Bi-functional electrocatalysis through synergetic coupling strategy of atomically dispersed Fe and Co active sites anchored on 3D nitrogen-doped carbon sheets for Zn-air battery

Abstract Single atom catalysts (SACs) with unique structure gain much interest in the field of electrocatalysis and show a broad application prospect in long-life rechargeable Zn-air batteries. However, ingenious design and preparation of bi-metal SACs is still difficult to further enhance the bifunctional electrocatalytic activity. Herein, modified zeolitic imidazolate frameworks (SiO2@Fe-ZIF-8/67) was facilely designed to preparation atomically dispersed Fe and Co doping 3D nitrogen-doped carbon nanosheets (A-FeCo@NCNs). The Fe or Co single atoms are identified to be coordinated with N atoms and form FeN4, CoN4 or N3Fe-CoN3 anchored on 3D defect carbon, which act as reactive sites for the oxygen reduction reaction (ORR) and oxygen evolution reaction (OER). Through synergetic coupling effect, A-FeCo@NCNs exhibits excellent electrochemical performance with ORR/OER potential gap of 0.80 V. Density functional theory (DFT) calculations further indicate the synergistic effect between Fe and Co in A-FeCo@NCNs towards the enhancing ORR activity.

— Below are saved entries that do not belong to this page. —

Computed values

crystal; space group; method; remark; formation energy [eV atom⁻¹]
WCo4Al3 intermetallic; I4/mmm; SevenNet-l3i5 (machine-learned potential); -; -0.4
V2MoRe intermetallic; F-43m; HSE06; -; -0.3
YAl3Hf2N4; Cm; HSE06+D3(BJ); -; -1.1
TiNbAl2; Pmn21; PET-OMAD-S (machine-learned potential); -; -0.3
lanthanum palladium gallium silicide (LaPdGa2Si); I4mm; HSE06; -; -0.9
ZrPdAg2; I4/mmm; MS2; -; -0.3
Li2HgSiS2Se2; Fmm2; PET-MAD-S 1.6+D3(BJ) (machine-learned potential); -; -1.0
Ti3Ta3C4N2; P4mm; LDA; doubtful: it includes the strain energy of another functional's geometry; -1.2
rubidium silver telluride (RbAgTe); P63/mmc; vdW-DF3-opt1; doubtful: it includes the strain energy of another functional's geometry; -0.6
Pt9CdIn2 intermetallic; P-3m1; r2SCAN; -; -0.4
Sn4SiGe3; Pmm2; PBEsol; -; 0.1
cadmium mercury zinc telluride (CdHg2ZnTe4); R3m; HSE06; -; -0.4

Calculations on L12 AuCu3 (space group Pm-3m, #221) with WC yield a density of electronic states g(E) within roughly 0.2 eV on either side of the Fermi level of 0.280 states/eV per atom and a ⟨v_F⟩ of 8.273 10⁵ m/s.
Experimentally, ZnTe (zincblende, F-43m) has a formation enthalpy of -119.2 kJ/mol (298 K). With AM05, we obtain for ZnTe (space group P6422, #181) a heat of formation of -0.3 eV per atom.
With LDA, we obtain for YBaCuFeO5 (space group P4mm, #99) a magnetization M of 0.4 Bohr magnetons per atom.
With r2SCAN, we obtain for Sn3P2 (space group Pn-3m, #224) (constrained to the Zn3P2 lattice) a theoretical band-gap energy of 0.0 eV.
With PBE, we obtain for GeSiC2 (space group P3m1) (+1% biaxial strain in the (0001) plane) a volume of 12 A^3/atom.
Calculations on HfTaSSe3 (space group P3m1, #156) with rev-vdW-DF2 yield a volume of 23 A^3/atom.
Calculations on FeCo3PtNi3 (space group Pmm2, #25) with PBEsol yield a maximum first-shell bond length around cobalt of 2.579 Å.
When LaNbO4 (C2/c) is measured, the optical gap is 4.35 eV (from a fit that allows for excitons, at an unstated temperature, by diffuse reflectance, on a powder). With PBEsol, we obtain for LaNbO4 (space group P-4m2, #115) a theoretical band-gap energy of 1.4 eV.
With PBEsol, we obtain for ScInAlN3 (space group Imm2) (-1.5% uniaxial strain along [001]) an a of 3.104 Å, a b-axis lattice constant of 4.498 Å, a c of 9.163 Å, a volumetric mass density of 5.939 g cm⁻³, an average nearest-neighbor distance ⟨d_NN⟩ of 2.115 Å and a minimum first-shell distance around Sc of 2.133 Å.
With PBE, we obtain for BaSrTi2O6 (space group P4/mmm) an electron effective mass of 0.59 m0.
With PBEsol, we obtain for Cu2Co5Ni (space group P4/mmm) a volumetric mass density of 9.383 g cm⁻³, an average nearest-neighbor distance ⟨d_NN⟩ of 2.438 Å, an a of 2.442 Å, a c of 14.26 Å and a Cu-site bond length averaged over the 12 nearest neighbours of 2.494 Å.
With PBE+D3, we obtain for InBP2 (space group R3m, #160) (external pressure of 1.5 GPa) a volume of 18 A^3/atom.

Q: What does DFT (PBEsol) give for the niobium iron cobalt silicide NbFeCoSi (F-43m) (+1.5% [110] uniaxial strain)?
A: The volume per atom is 12.3 A^3/atom.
According to r2SCAN on HSE06 geometries, a chromium interstitial defect complexed with germanium at a substitutional site in Si (elemental silicon) (charge +1, spin 5/2, about C2v symmetry, nucleus: Si with 3 Si at 2.33 to 2.41 Å, 1 Ge at 2.46 Å and 1 Cr at 2.49 Å, 2.49 Å from the atom with the most spin, mean of 2 alike) has an atomic spin population (Voronoi partitioning) of 0.104 electrons.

DFT results

Calculations on LuGa3SiGe3O14 in No. 12 with HSE06 yield a theoretical E_gap of 3.0 eV. With LAK, we obtain for TiNiSb in No. 129 an average volume per atom of 17 Å3/atom. As measured, TiNiSb (F-43m) has a volume of 16.92 Å³/atom (diffraction).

Simulation summary

| crystal | symmetry | system | method | result |
|---|---|---|---|---|
| LaHgGa | P63/mmc | - | DFT (r2SCAN) | D(E) averaged from about 0.2 eV below to about 0.2 eV above EF 0.623 states/eV per atom |
| MnAl | Pm-3m | +1.6% biaxial strain in the (001) plane | SevenNet-l3i5 (machine-learned potential) | average volume per atom 12.9 Å³ per atom |
| AgHg2ScSe2S2 | P1 | - | PET-OMAD-S (machine-learned potential) | average volume per atom 25.7 Å³ per atom |
| Mg2CoAl | P63/mmc | on the lattice of Mg2PtAl | DFT (PBEsol) | bulk elastic modulus 58 GPa |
cubic V4N (Pm-3m) by PBE → formation energy -0.4 eV/atom
cubic CuCl2 (Fm-3m) by SevenNet-0 (machine-learned potential) (remark: doubtful: it includes the strain energy of another functional's geometry) → formation energy -0.2 eV/atom [observed: CuCl2 (crII): formation enthalpy = -0.75314 eV/atom (298.15 K)]
CaHgF2I2 (R-3m) by PBE → formation energy -1.7 eV/atom
orthorhombic Fe2In (Cmmm) by PBEsol (remark: not the ground state) → formation energy 0.3 eV/atom
Ni3B (Pnma) by SevenNet-0 (machine-learned potential) → formation energy -0.3 eV/atom [observed: formation enthalpy = -88.9 kJ/mol (orthorhombic, 298 K)]
cubic Pt2CuZn (Fm-3m) by LDA (remark: doubtful: it includes the strain energy of another functional's geometry) → formation energy -0.4 eV/atom
trigonal Y2PTe2S (P-3m1) by PBE → formation energy -0.8 eV/atom
tetragonal TiTaNb2N4 (P4/mmm) by r2SCAN (remark: doubtful: it includes the strain energy of another functional's geometry) → formation energy -1.3 eV/atom
orthorhombic MnFeIrNi5 (Pmm2) by PBEsol → formation energy -0.1 eV/atom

The as-prepared catalyst assembled Zn-air battery shows a maximum power density, and superb cycling stability, surpassing that based on commercial Pt/C+IrO2. Results from this study may provide a facile method for precious control of dual-metal single sites doped carbon with highly activity and durability for bifunctional electrocatalysis.